Bug #39998 SSL support is missing from MySQL-pro 4.1.24 for rhel4
Submitted: 13 Oct 2008 12:35 Modified: 24 Oct 2008 8:02
Reporter: Darragh Bailey Email Updates:
Status: Won't fix Impact on me:
None 
Category:MySQL Server: Packaging Severity:S2 (Serious)
Version:4.1.24 OS:Linux (RHEL4)
Assigned to: CPU Architecture:Any
Tags: regression

[13 Oct 2008 12:35] Darragh Bailey
Description:
After installing MySQL-*-pro 4.1.24 (server, client and shared) packages for rhel 4, attempted to start mysqld server with SSL enabled.

Once it failed initially I disabled the config settings in my.cnf and started it without ssl and looked to see if it had been built with openssl support.

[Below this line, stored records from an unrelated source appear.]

Estimated by a model fitted to DFT

{"compound": "Ru(0001) on HfO2(110) (polar orthorhombic hafnia structure)", "method": "ML-estimated r2SCAN+rVV10", "remark": "this method failed a lab check: a work of adhesion's change between two substrates", "work of separation [J/m²]": 2}
{"compound": "Ru(10-11) [P6_3/mmc] on Fe3Al2Si4(001) [Cmcm]", "method": "ML-estimated r2SCAN+rVV10", "work of separation [J/m²]": 5.2}
{"compound": "I4/mmm TiH2(112) on Im-3m Mo(111)", "method": "ML-estimated r2SCAN+rVV10", "work of separation [J/m²]": 3.3}
{"compound": "CuSe2(010) [Pnnm] on ZnP2(001) [P4_32_12]", "method": "ML-estimated r2SCAN+rVV10", "remark": "this method failed a lab check: work of separation", "work of separation [J/m²]": 0.8}
{"compound": "BaAg2(011) [Imma] on Co(110) [Fm-3m]", "method": "ML-estimated r2SCAN+rVV10", "work of separation [J/m²]": 1.9}
{"compound": "MgSe(100) [Fm-3m] on ZnGa2O4(100) [Fd-3m]", "method": "ML-estimated r2SCAN+rVV10", "work of separation [J/m²]": 1.2}
{"compound": "W(100) [Pm-3n] on BN(100) [F-43m]", "method": "ML-estimated r2SCAN+rVV10", "remark": "this method failed a lab check: work of separation", "work of separation [J/m²]": 4.4}
{"compound": "Cu3Al(021) [Pmmn] on Pd3Sn(100) [Pm-3m]", "method": "ML-estimated r2SCAN+rVV10", "work of separation [J/m²]": 3.5}
{"compound": "Co2Si(100) [Pnma] on YNbO4(010) [C2/c]", "method": "ML-estimated r2SCAN+rVV10", "remark": "this method failed a lab check: work of separation", "work of separation [J/m²]": 1.6}
{"compound": "Nb4O5(201) [P4_2/nmc] on MoSe2(0001) [P6_3/mmc]", "method": "ML-estimated r2SCAN+rVV10", "remark": "this method failed a lab check: work of separation", "work of separation [J/m²]": 0.8}
{"compound": "Y2C3(100) [I-43d] on ZnTe(100) [F-43m]", "method": "ML-estimated r2SCAN+rVV10", "remark": "this method failed a lab check: work of separation", "work of separation [J/m²]": 1.6}
{"compound": "GeO2(10-11) [P3_121] on Ba2ZnBi2(010) [Ibam]", "method": "ML-estimated r2SCAN+rVV10", "work of separation [J/m²]": 1.4}
{"compound": "ZnSe(110) [F-43m] on PbTiO3(100) [Pm-3m]", "method": "ML-estimated r2SCAN+rVV10", "work of separation [J/m²]": 0.7}
{"compound": "MgAs4(100) [P4_12_12] on ZnGeN2(010) [Pna2_1]", "method": "ML-estimated r2SCAN+rVV10", "work of separation [J/m²]": 0.9}
{"compound": "Pt(110) [Fm-3m] on NaI(110) [Fm-3m]", "method": "ML-estimated r2SCAN+rVV10", "remark": "this method failed a lab check: work of separation", "work of separation [J/m²]": 1}
{"compound": "Cmcm ZrSi(010) on R3c BiAlO3(11-20)", "method": "ML-estimated r2SCAN+rVV10", "remark": "this method failed a lab check: work of separation", "work of separation [J/m²]": 1.8}
{"compound": "Ca(110) [Fm-3m] on Rb2PtCl6(110) [Fm-3m]", "method": "ML-estimated r2SCAN+rVV10", "remark": "this method failed a lab check: work of separation", "work of separation [J/m²]": 3.3}
{"compound": "Cu3Au(111) on CaTiO3(001) (orthorhombic perovskite structure)", "method": "ML-estimated r2SCAN+rVV10", "remark": "this method failed a lab check: a work of adhesion's change between two substrates", "work of separation [J/m²]": 0.9}
{"compound": "V6Si5(010) [Ibam] on FePt(101) [P4/mmm]", "method": "ML-estimated r2SCAN+rVV10", "work of separation [J/m²]": 4.2}
{"compound": "SiO2(001) [P4_32_12] on TbN(100) [Fm-3m]", "method": "ML-estimated r2SCAN+rVV10", "work of separation [J/m²]": 2}
{"compound": "CuAl2(211) [I4/mcm] on Ti(0001) [P6_3/mmc]", "method": "ML-estimated r2SCAN+rVV10", "work of separation [J/m²]": 3.8}
{"compound": "Ir(110) [Fm-3m] on ZrGe(001) [Pnma]", "method": "ML-estimated r2SCAN+rVV10", "work of separation [J/m²]": 4.5}
{"compound": "TaO2(110) [P4_2/mnm] on LiF(100) [Fm-3m]", "method": "ML-estimated r2SCAN+rVV10", "remark": "this method failed a lab check: work of separation", "work of separation [J/m²]": 0.8}
{"compound": "Fm-3m Ag(100) on P63/mmc Re(10-10)", "method": "ML-estimated r2SCAN+rVV10", "work of separation [J/m²]": 3.3}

mysql> show variables like '%ssl%';
+---------------+-------+
| Variable_name | Value |
+---------------+-------+
| have_openssl  | NO    |
+---------------+-------+
1 row in set (0.00 sec)

How to repeat:

Install MySQL-*-pro rpms for 4.1.24
Start mysql server (if not automatically started)
Connect with client
run query "show variables like '%ssl%';"

Suggested fix:

MySQL-*-pro packages 4.1.24 should be built with openssl enabled.
[14 Oct 2008 8:07] Sveta Smirnova
Thank you for the report.

Verified as described. Same problem with mysql-pro-4.1.24-redhat-linux-gnu-i686-glibc23.tar.gz package:

$./bin/mysql --ssl
./bin/mysql: unknown option '--ssl'

See also bug #39776
[14 Oct 2008 19:40] Sveta Smirnova
Please note MySQL 4.1 is in Extended Support stage. This means maintenance releases are only provided on a when-needed basis, and only to fix Security and Severity Level 1 incidents opened by MySQL paying customers.
[24 Oct 2008 8:02] Darragh Bailey
I assume that this must not impact the shared-compat package of MySQL 5 for RHEL4?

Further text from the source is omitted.